If we are born again, we have His Holy Spirit in us; if we have been baptised in the Holy Spirit, we have the anointing to minister within His authority. We have ALL the faith we need for obedience because it is the same faith we demonstrated when we were born again and received salvation. We have the message that changes lives, the gospel. It has already changed our lives and we must not keep it from those whose lives could be radically transformed by it - those whose eternal future is at stake. Maybe an angel didn’t get us out of jail and tell us to go out and “tell the people the full message of this new life.” But we do have a commission from Jesus himself who tells us in Matthew 28:19 (NIV84) 19 Therefore go and make disciples of all nations. . .

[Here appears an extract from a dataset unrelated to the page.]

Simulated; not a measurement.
{"formula": "C16H13ClN2S", "space_group": "P-1", "property": "orbital make-up of the electronic states", "method": {"name": "r²SCAN+rVV10, with Löwdin's projections of the states", "program": "our DFT code", "known_error": "In our tests on 61 crystals, our DFT code and VASP agreed within 0.05 eV on a centre and 1 point on a share nine times in ten, but another choice of orbitals often changes a share by 10 to 60% of itself, and typically moves a centre by 0.1 eV, or by 0.3 for an early metal's d and 0.7 for a metal's p."}, "notes": ["Our DFT code projects the states on free atoms' orbitals, made orthogonal by Löwdin's method, and our own script averages over energy, so counts and shares are approximate.", "A shell's centre is the mean energy of the middle 80% of its filled states, over all its element's atoms, and its marks are the means around their 10% and 90% points. Its count includes its share of the bonds, so a formally empty shell has one too.", "What a shell has below the lowest energy that is counted, as in the 2s bands of N, O and F, is left out, so its count can be short.", "Energies are from the valence-band top, and states are counted down to −12 eV. A shell may have gaps between its marks, so its centre is a mean and needn't be a level. Weight in a distant band can pull a mark far out, and the centre too.", "The shares of the highest filled and the lowest empty state are means over any states that are degenerate with them. Those within 0.3 eV can differ, since a flatter band nearby can outweigh that state.", "The rest of the states lies in shells that aren't named, such as most elements' outer s, or in no orbital, as between the atoms."], "caution": "The crystal's structure or ground state is in some doubt; see the notes after the results.", "structure": {"cell": {"a": 8.062, "b": 8.636, "c": 10.164, "alpha": 85.66, "beta": 83.37, "gamma": 71.85}, "sites": [["C", "2i", 0.0183, 0.1872, 0.3899], ["C", "2i", 0.0277, 0.6464, 0.6497], ["C", "2i", 0.0649, 0.3979, 0.2353], ["C", "2i", 0.1496, 0.0721, 0.3188], ["C", "2i", 0.1653, 0.5259, 0.5753], ["C", "2i", 0.1956, 0.283, 0.1624], ["C", "2i", 0.1829, 0.847, 0.9341], ["C", "2i", 0.238, 0.1201, 0.2047], ["C", "2i", 0.2722, 0.9756, 0.8861], ["C", "2i", 0.3003, 0.6747, 0.9019], ["C", "2i", 0.3139, 0.9776, 0.7353], ["C", "2i", 0.3812, 0.446, 0.4042], ["C", "2i", 0.4057, 0.6705, 0.7705], ["C", "2i", 0.41, 0.8078, 0.6952], ["C", "2i", 0.4697, 0.6294, 0.2306], ["C", "2i", 0.478, 0.4737, 0.2871], ["H", "2i", 0.0537, 0.8464, 0.5216], ["H", "2i", 0.0608, 0.8735, 0.8878], ["H", "2i", 0.1482, 0.8531, 0.0412], ["H", "2i", 0.1857, 0.944, 0.3501], ["H", "2i", 0.19, 0.0964, 0.9164], ["H", "2i", 0.1906, 0.399, 0.6121], ["H", "2i", 0.1921, 0.0255, 0.6867], ["H", "2i", 0.2219, 0.591, 0.9049], ["H", "2i", 0.2635, 0.321, 0.0735], ["H", "2i", 0.3401, 0.0289, 0.1496], ["H", "2i", 0.3947, 0.9496, 0.9324], ["H", "2i", 0.3911, 0.6278, 0.9782], ["H", "2i", 0.3928, 0.0589, 0.7046], ["N", "2i", 0.2547, 0.5639, 0.4712], ["N", "2i", 0.4773, 0.7514, 0.1782], ["S", "2i", 0.4463, 0.237, 0.446], ["Cl", "2i", 0.0162, 0.6007, 0.1784]], "relaxed_in": "r²SCAN+rVV10", "starting_structure": "a measured one from the Crystallography Open Database"}, "values": {"filled_shells": {"C 2p": {"electrons_per_atom": 2.8, "centre_eV": -5.15, "lower_mark_eV": -9.5, "upper_mark_eV": -1.7}, "H 1s": {"electrons_per_atom": 0.7, "centre_eV": -5.52, "lower_mark_eV": -9.8, "upper_mark_eV": -2.5}, "N 2p": {"electrons_per_atom": 3.4, "centre_eV": -3.79, "lower_mark_eV": -7.3, "upper_mark_eV": -1.4}, "S 3p": {"electrons_per_atom": 3.8, "centre_eV": -3.66, "lower_mark_eV": -7.9, "upper_mark_eV": -1.1}, "Cl 3p": {"electrons_per_atom": 5.1, "centre_eV": -3.77, "lower_mark_eV": -7.0, "upper_mark_eV": -1.9}}, "shares_within_0.3_eV_of_the_valence_band_top_percent": {"C 2p": 82, "N 2p": 9, "H 1s": 5, "S 3p": 3, "Cl 3p": 1, "the rest": 1}, "shares_within_0.3_eV_of_the_conduction_band_bottom_percent": {"C 2p": 72, "N 2p": 16, "S 3p": 6, "H 1s": 1, "Cl 3p": 1, "the rest": 3}, "shares_of_the_highest_filled_state_percent": {"C 2p": 83, "N 2p": 10, "H 1s": 3, "Cl 3p": 1, "S 3p": 1, "the rest": 1}, "shares_of_the_lowest_empty_state_percent": {"C 2p": 66, "N 2p": 20, "S 3p": 10, "H 1s": 1, "Cl 3p": 1, "the rest": 3}}, "ground_state": {"method": "r²SCAN+rVV10", "program": "our DFT code", "energy_above_hull_meV_per_atom": 253, "magnetic_order": "none"}, "notes_on_the_results": {"notes": ["The remaining notes are on the crystal's structure and ground state.", "Its volume ends 8% smaller than in the measured structure from which it began. The calculation leaves out thermal and zero-point expansion.", "In our tests on crystals of molecules, so narrow a gap in r²SCAN+rVV10 was typically 25 to 40% narrower than HSE06's, which may itself be too narrow."]}, "run_times": {"this_property": ["Our DFT code, r²SCAN+rVV10 single point with density of states (66 atoms, 36 k-points, 336-point k-mesh for the density of states): 4.3 min on 16 vCPUs (Intel Xeon)."]}}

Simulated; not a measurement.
{"formula": "Zr2ON2", "space_group": "P1", "property": "elastic stiffness", "method": {"name": "r²SCAN, from the stresses under strains of about 1% with the atoms relaxed, at 0 K", "program": "dft", "known_error": "In our tests of r²SCAN on semiconductors and insulators without moments, the bulk modulus was typically 6% from the measured one (167 crystals), and the shear modulus 4%, mostly too high (57)."}, "notes": ["The constants are the independent ones, in Voigt's notation, with x along a and y in the plane of a and b.", "The first three moduli are a polycrystal's, as Hill's means of Reuss's and Voigt's bounds, and they give the sound speeds and the Debye temperature. The hydrostatic bulk modulus is a single crystal's, in the limit of zero pressure. The minimum conductivity is Cahill's estimate of what vibrations alone would carry in the same solid fully disordered, at high temperature, and isn't the crystal's.", "An elastically stable crystal can still have unstable vibrations.", "The remaining notes are on the crystal's structure and ground state.", "The gap in r²SCAN is typically 20 to 30% too narrow, by our tests."], "structure": {"cell": {"a": 8.776, "b": 8.785, "c": 8.794, "alpha": 109.49, "beta": 109.44, "gamma": 109.38}, "sites": [["Zr", "1a", 0, 0, 0], ["Zr", "1a", 0.0001, 0.4952, 0.5037], ["Zr", "1a", 0.0305, 0.2351, 0.7138], ["Zr", "1a", 0.2137, 0.4515, 0.1718], ["Zr", "1a", 0.2412, 0.6901, 0.9569], ["Zr", "1a", 0.2663, 0.2159, 0.4764], ["Zr", "1a", 0.2871, 0.9577, 0.7471], ["Zr", "1a", 0.4656, 0.1802, 0.2175], ["Zr", "1a", 0.4935, 0.4168, 0.9267], ["Zr", "1a", 0.4975, 0.9235, 0.4316], ["Zr", "1a", 0.53, 0.7405, 0.719], ["Zr", "1a", 0.7133, 0.4504, 0.6694], ["Zr", "1a", 0.737, 0.1908, 0.9545], ["Zr", "1a", 0.7553, 0.708, 0.4541], ["Zr", "1a", 0.7787, 0.9492, 0.2456], ["Zr", "1a", 0.9691, 0.6726, 0.2183], ["O", "1a", 0.0079, 0.2385, 0.443], ["O", "1a", 0.0199, 0.9345, 0.2267], ["O", "1a", 0.2001, 0.9301, 0.9525], ["O", "1a", 0.4774, 0.6574, 0.4335], ["O", "1a", 0.5203, 0.9455, 0.1857], ["O", "1a", 0.7665, 0.4451, 0.9338], ["O", "1a", 0.7998, 0.7444, 0.7366], ["O", "1a", 0.9848, 0.432, 0.2344], ["N", "1a", 0.0195, 0.7467, 0.4922], ["N", "1a", 0.2162, 0.7189, 0.2044], ["N", "1a", 0.232, 0.1582, 0.6851], ["N", "1a", 0.2592, 0.2488, 0.235], ["N", "1a", 0.2825, 0.6945, 0.7265], ["N", "1a", 0.2971, 0.4804, 0.9793], ["N", "1a", 0.4828, 0.4773, 0.7028], ["N", "1a", 0.4894, 0.1715, 0.4742], ["N", "1a", 0.5108, 0.9771, 0.6902], ["N", "1a", 0.5206, 0.2146, 0.0063], ["N", "1a", 0.7075, 0.6754, 0.1897], ["N", "1a", 0.7145, 0.4365, 0.421], ["N", "1a", 0.7384, 0.9655, 0.9969], ["N", "1a", 0.777, 0.9765, 0.5022], ["N", "1a", 0.9772, 0.1947, 0.9209], ["N", "1a", 0.9775, 0.4662, 0.7359]], "relaxed_in": "r²SCAN", "starting_structure": "a calculated one from the Materials Project"}, "values": {"bulk_modulus_GPa": 212, "shear_modulus_GPa": 98.7, "young_modulus_GPa": 256, "poisson_ratio": 0.3, "elastically_stable": true, "elastic_constants_GPa": {"C11": 356, "C12": 145, "C13": 143, "C22": 345, "C23": 144, "C33": 342, "C44": 99.6, "C55": 94.5, "C66": 96.5, "C14": -0.6, "C15": -0.3, "C16": -1.0, "C24": -0.1, "C25": 0.8, "C26": -6.4, "C34": -0.8, "C35": -0.6, "C36": 5.7, "C45": 6.6, "C46": -0.3, "C56": -0.2}, "density_g_per_cm3": 5.76, "hydrostatic_bulk_modulus_GPa": 212, "bulk_modulus_bounds_GPa": [212, 212], "shear_modulus_bounds_GPa": [98.5, 98.9], "universal_anisotropy_index": 0.02, "bulk_over_shear_modulus": 2.15, "young_moduli_along_x_y_z_GPa": [271, 260, 259], "linear_compressibilities_along_x_y_z_per_TPa": [1.51, 1.58, 1.63], "longitudinal_sound_speed_km_per_s": 7.72, "transverse_sound_speed_km_per_s": 4.14, "mean_sound_speed_km_per_s": 4.62, "debye_temperature_K": 585, "minimum_lattice_thermal_conductivity_W_per_m_K": 1.6}, "ground_state": {"method": "r²SCAN", "program": "dft", "energy_above_hull_meV_per_atom": 0, "magnetic_order": "none"}, "run_times": {"this_property": ["r²SCAN relaxation in a fixed cell for the elastic constants, 13 runs (40 atoms, 48 k-points): from 48 s (3 steps) to 1.8 min (5 steps) on 16 vCPUs (AMD EPYC), summing to 17 min."]}}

The obedience of FAITH opens the door to God the Holy Spirit to work God’s works with us as His instruments, His servants, and His ambassadors.

It is not our works or effort that will bring the fruits of the gospel in the lives of others, it is God’s works, worked through obedient faith by the Holy Spirit that will get us OUT OF THE DOLDRUMS and enable God to use us to accomplish His purposes and minister to those around us. We need to stop waiting for God to move and start acting in the obedience of faith by doing what He has been telling us to do from day one.

As a Church we can BLESS people, we can WIN people and we can see them GROW in their Christian lives, but it will not be as we come up with clever church programmes and plans. It will happen as we embrace the obedience of faith, and set ourselves to respond to the commands and promptings of the Holy Spirit not with a “maybe”, or a “I’ll think about it” but with the “Yes” of faith. This way lies an experience for each of us, no less dynamic and no less fruitful and effective than the lives of those who laid the foundations of the church of which we read in the amazing book of Acts. So, let it be said of all of us at Elim Hope Church we “NEVER STOPPED teaching and proclaiming the good news that Jesus is the Christ”.